══ Selected extract
How to assess Founder Market Fit — A framework

How do you find Founder Market Fit (FMF)? Why is it important? Can we build a framework around it? Let’s dig deeper.

Adith Podhar
8 min readAug 6, 2020
Sourced from pxhere

Founder-market fit is an innate, unfair advantage that sets founders apart from their competitors.

There have been many blogs written on FMF and each have opposing viewpoints. I thought to myself, does the world need one more blog on FMF? Isn’t FMF overestimated? As an early stage investor, I am always grappling with FMF. Always trying to assess whether “Are these the right founders for this business?” And I never get an easy answer, more so I do not even know whether I have the right answer. So in such situations, the process to assess FMF becomes important. But can something so subjective be ever confined to a process? Won’t a process draw boundaries based on pre-existing patterns and biases? How will I identify the pattern-breakers, the innovators, the ones challenging status quo?

Like most investors, I don’t have the right answers.
════
The task:
Using the article on founder-market fit, give short answers to these:
1. What does the article say founder-market fit sets founders apart from?
2. What kind of investor does the writer claim to be?
3. According to the last line, what do the writer and most investors not have?
══ Data shown
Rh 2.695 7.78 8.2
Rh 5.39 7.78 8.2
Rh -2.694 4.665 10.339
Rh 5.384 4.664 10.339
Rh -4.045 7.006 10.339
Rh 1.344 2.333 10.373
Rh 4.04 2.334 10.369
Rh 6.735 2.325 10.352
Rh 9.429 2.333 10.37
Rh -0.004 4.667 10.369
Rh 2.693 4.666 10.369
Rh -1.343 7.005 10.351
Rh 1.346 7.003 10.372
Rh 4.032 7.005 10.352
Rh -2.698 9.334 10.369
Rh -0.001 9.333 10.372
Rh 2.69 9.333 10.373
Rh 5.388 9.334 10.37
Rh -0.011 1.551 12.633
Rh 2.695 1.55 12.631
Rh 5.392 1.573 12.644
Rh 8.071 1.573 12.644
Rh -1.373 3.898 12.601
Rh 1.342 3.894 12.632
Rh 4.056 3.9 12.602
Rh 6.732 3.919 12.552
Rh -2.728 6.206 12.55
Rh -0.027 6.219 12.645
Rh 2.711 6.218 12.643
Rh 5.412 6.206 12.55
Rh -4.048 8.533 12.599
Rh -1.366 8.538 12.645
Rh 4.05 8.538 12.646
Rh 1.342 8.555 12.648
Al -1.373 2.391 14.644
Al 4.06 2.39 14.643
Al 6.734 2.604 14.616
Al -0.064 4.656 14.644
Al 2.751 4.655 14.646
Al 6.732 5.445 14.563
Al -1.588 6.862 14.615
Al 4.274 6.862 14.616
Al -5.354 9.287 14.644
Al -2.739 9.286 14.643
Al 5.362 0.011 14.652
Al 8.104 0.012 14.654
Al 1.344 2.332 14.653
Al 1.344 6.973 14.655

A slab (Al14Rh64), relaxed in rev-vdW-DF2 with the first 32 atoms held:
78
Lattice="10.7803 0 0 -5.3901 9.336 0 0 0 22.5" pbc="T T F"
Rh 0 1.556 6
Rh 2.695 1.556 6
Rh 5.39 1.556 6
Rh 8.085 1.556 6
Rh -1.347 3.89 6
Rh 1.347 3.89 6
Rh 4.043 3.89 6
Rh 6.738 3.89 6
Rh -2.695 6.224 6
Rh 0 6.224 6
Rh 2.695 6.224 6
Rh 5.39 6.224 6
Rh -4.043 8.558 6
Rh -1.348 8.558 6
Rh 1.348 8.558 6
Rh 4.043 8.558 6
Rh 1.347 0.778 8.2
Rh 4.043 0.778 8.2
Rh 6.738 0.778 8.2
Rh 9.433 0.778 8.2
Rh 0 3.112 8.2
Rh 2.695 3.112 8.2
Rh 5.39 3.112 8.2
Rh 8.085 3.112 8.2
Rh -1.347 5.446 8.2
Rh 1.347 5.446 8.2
════
══ Data shown
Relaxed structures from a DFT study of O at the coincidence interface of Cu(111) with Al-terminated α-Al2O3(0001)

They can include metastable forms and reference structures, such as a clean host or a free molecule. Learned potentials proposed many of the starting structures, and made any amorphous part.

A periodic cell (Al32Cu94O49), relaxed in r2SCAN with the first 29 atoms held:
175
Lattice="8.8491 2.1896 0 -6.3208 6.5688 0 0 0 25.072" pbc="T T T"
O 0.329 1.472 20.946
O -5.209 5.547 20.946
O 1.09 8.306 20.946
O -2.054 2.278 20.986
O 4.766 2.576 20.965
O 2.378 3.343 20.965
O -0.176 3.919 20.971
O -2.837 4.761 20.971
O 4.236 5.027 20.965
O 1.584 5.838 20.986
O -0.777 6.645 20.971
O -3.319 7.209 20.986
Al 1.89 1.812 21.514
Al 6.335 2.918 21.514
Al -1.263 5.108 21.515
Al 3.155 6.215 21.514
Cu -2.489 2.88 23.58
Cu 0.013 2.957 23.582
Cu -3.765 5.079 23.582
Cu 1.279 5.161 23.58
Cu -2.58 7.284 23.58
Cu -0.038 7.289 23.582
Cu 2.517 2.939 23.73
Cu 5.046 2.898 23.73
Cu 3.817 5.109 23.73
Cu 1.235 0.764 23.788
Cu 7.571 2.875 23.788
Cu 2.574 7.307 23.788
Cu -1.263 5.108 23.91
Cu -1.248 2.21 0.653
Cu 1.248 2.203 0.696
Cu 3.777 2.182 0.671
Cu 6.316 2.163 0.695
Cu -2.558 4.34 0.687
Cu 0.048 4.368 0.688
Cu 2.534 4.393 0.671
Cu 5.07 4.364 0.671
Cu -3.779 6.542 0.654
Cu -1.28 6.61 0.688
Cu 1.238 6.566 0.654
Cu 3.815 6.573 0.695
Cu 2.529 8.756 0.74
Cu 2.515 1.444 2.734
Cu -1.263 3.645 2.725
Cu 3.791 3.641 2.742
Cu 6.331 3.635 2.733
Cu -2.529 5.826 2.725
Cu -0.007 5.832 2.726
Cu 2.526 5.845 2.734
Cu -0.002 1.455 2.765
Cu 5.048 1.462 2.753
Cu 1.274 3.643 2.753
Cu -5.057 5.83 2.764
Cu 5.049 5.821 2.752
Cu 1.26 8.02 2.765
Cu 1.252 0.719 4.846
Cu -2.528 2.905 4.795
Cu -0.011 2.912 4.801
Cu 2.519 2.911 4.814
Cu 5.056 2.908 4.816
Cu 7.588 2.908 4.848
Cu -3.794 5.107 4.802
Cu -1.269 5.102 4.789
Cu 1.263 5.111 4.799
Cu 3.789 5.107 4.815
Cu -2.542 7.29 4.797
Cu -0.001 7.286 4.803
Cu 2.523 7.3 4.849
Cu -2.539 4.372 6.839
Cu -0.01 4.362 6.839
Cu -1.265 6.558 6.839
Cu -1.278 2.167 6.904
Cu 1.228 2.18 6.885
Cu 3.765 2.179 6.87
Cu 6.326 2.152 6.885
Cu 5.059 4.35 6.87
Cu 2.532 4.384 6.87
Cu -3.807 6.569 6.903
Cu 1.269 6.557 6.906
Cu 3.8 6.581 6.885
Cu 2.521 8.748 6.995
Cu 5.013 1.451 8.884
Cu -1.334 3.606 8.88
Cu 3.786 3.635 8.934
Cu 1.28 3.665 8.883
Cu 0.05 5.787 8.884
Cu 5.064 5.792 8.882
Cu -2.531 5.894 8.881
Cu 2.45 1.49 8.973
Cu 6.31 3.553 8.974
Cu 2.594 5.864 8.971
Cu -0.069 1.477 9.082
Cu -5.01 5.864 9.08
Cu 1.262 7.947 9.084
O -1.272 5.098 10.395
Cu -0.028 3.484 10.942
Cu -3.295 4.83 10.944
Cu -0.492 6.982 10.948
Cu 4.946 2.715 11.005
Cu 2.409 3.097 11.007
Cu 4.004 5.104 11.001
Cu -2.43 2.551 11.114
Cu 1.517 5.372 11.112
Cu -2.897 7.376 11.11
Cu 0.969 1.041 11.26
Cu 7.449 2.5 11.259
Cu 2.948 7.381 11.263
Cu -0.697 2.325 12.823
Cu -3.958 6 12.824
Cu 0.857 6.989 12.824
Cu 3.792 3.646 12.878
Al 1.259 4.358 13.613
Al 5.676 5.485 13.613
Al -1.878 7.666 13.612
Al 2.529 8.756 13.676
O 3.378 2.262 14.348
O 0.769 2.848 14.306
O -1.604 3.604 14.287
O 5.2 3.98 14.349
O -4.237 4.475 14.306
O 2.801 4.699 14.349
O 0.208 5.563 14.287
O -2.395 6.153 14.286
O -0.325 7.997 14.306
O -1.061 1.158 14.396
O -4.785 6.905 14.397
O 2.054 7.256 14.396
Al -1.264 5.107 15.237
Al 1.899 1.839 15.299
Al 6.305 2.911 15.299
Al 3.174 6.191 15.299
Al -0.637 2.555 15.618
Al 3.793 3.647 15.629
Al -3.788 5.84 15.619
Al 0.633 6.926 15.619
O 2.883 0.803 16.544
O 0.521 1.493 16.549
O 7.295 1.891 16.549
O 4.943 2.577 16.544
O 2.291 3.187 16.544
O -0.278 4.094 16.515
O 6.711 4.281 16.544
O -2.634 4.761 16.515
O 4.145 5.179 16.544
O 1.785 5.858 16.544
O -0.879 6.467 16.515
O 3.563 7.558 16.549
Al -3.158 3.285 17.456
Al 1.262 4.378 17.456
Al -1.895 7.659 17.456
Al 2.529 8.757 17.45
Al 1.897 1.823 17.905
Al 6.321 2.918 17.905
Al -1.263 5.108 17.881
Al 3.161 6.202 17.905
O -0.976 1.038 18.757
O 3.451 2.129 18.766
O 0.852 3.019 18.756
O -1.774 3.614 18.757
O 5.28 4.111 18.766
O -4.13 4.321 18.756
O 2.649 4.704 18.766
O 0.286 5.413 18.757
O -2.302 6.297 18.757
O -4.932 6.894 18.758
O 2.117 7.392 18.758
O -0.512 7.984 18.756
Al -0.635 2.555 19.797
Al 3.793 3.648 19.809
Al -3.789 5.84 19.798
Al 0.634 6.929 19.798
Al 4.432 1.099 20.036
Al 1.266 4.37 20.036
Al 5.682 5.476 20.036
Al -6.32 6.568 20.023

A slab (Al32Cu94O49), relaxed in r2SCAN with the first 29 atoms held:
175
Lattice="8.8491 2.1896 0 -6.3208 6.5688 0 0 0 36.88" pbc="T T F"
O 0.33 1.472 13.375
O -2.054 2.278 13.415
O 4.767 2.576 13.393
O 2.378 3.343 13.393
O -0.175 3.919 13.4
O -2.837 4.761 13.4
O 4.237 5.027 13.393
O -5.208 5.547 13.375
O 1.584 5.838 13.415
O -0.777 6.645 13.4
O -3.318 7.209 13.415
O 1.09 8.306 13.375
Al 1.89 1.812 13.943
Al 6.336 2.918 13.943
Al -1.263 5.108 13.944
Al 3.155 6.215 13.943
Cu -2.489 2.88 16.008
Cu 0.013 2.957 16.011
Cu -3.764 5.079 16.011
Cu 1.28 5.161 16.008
════
Reply:
1. Their competitors.
2. An early stage investor.
3. The right answers.